**WHAT YOU ARE ASKED TO DO:**
For the entries below, the expected answer is the line with "1.28 Bohr magnetons", the line with "DFT results", and every line between them, exactly as written, and nothing more.

::::

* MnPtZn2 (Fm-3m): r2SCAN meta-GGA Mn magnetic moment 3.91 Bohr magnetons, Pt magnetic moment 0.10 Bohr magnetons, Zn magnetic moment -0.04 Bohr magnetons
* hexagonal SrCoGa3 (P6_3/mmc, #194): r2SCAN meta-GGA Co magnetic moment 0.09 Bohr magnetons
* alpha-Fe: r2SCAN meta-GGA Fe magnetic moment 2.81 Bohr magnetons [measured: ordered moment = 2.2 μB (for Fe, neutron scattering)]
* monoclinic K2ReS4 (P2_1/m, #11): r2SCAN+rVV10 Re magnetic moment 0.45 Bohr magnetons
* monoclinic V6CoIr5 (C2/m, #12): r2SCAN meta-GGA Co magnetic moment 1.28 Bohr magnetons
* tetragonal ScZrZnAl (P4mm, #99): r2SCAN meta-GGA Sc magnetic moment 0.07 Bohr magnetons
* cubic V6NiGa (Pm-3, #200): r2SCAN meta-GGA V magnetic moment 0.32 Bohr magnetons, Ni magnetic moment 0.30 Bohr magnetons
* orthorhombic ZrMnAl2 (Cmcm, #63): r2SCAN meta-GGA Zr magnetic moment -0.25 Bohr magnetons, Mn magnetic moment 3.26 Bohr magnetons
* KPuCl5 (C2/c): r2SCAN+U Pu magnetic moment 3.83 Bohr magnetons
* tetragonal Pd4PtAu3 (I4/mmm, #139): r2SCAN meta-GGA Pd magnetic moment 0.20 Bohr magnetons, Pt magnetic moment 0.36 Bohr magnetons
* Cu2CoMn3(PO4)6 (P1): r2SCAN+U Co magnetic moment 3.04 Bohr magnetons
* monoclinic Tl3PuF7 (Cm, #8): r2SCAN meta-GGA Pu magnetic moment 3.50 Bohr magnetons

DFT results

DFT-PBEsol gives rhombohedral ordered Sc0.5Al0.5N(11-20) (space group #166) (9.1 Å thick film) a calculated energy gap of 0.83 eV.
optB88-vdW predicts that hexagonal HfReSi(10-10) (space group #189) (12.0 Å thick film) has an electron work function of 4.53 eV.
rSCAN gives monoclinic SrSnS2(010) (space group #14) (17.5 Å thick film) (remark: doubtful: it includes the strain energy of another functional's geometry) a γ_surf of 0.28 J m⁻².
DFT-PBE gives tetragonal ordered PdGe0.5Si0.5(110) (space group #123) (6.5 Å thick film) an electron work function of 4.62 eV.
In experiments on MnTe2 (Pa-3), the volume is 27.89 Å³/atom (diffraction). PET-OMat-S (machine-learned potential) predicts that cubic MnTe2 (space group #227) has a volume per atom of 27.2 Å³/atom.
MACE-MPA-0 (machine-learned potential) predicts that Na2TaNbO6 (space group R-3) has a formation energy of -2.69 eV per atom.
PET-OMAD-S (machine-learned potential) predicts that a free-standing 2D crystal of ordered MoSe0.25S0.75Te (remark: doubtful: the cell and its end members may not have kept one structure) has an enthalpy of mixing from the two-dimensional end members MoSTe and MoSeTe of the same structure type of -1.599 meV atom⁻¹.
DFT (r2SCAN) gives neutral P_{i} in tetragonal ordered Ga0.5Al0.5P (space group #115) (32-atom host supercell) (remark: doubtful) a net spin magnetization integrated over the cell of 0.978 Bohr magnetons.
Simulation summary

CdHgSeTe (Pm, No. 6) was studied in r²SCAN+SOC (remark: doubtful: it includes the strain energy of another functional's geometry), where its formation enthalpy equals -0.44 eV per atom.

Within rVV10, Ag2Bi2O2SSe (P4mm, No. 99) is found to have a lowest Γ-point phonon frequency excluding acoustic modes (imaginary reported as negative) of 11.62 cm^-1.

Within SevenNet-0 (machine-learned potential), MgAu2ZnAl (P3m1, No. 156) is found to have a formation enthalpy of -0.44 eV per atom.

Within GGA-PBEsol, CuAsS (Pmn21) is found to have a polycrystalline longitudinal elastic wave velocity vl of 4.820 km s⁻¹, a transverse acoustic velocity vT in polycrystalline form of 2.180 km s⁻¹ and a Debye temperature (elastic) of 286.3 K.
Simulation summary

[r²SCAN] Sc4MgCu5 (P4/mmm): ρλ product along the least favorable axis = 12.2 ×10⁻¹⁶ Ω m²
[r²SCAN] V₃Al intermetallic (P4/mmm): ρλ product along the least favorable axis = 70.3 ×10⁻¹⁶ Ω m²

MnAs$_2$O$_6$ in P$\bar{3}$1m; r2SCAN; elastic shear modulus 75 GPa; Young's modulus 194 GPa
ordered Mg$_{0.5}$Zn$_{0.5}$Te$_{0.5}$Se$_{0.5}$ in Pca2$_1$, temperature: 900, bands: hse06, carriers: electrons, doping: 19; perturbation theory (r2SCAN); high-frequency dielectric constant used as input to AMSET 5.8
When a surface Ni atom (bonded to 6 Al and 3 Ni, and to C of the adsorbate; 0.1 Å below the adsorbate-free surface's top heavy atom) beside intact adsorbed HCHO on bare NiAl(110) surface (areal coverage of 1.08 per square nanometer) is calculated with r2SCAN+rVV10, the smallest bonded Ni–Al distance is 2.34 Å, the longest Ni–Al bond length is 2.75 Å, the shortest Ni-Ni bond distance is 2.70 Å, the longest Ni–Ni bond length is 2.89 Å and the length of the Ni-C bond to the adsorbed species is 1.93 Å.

::::

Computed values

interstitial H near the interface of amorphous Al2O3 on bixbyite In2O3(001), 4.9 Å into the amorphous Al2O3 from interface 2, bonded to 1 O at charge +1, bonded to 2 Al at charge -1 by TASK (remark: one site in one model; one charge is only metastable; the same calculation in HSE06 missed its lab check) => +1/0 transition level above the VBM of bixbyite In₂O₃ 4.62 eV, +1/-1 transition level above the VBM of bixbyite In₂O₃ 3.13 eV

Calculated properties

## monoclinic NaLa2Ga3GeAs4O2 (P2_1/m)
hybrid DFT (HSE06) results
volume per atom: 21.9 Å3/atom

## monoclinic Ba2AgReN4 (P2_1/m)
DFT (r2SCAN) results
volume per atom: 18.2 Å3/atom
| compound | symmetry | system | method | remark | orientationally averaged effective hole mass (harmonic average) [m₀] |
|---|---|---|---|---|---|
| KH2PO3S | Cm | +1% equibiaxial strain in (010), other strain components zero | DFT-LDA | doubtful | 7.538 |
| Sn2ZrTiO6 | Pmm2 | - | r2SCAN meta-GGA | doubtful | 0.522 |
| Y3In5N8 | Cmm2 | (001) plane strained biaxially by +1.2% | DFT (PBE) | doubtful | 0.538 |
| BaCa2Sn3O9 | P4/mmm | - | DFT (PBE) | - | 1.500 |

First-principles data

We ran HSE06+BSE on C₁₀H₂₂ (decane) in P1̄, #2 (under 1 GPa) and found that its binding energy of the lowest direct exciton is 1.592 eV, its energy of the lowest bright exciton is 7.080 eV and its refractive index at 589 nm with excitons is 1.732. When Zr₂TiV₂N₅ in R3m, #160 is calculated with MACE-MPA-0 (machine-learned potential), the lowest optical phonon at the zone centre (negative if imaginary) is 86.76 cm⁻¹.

::::

**TASK SOLUTION:**
* monoclinic V6CoIr5 (C2/m, #12): r2SCAN meta-GGA Co magnetic moment 1.28 Bohr magnetons
* tetragonal ScZrZnAl (P4mm, #99): r2SCAN meta-GGA Sc magnetic moment 0.07 Bohr magnetons
* cubic V6NiGa (Pm-3, #200): r2SCAN meta-GGA V magnetic moment 0.32 Bohr magnetons, Ni magnetic moment 0.30 Bohr magnetons
* orthorhombic ZrMnAl2 (Cmcm, #63): r2SCAN meta-GGA Zr magnetic moment -0.25 Bohr magnetons, Mn magnetic moment 3.26 Bohr magnetons
* KPuCl5 (C2/c): r2SCAN+U Pu magnetic moment 3.83 Bohr magnetons
* tetragonal Pd4PtAu3 (I4/mmm, #139): r2SCAN meta-GGA Pd magnetic moment 0.20 Bohr magnetons, Pt magnetic moment 0.36 Bohr magnetons
* Cu2CoMn3(PO4)6 (P1): r2SCAN+U Co magnetic moment 3.04 Bohr magnetons
* monoclinic Tl3PuF7 (Cm, #8): r2SCAN meta-GGA Pu magnetic moment 3.50 Bohr magnetons

DFT results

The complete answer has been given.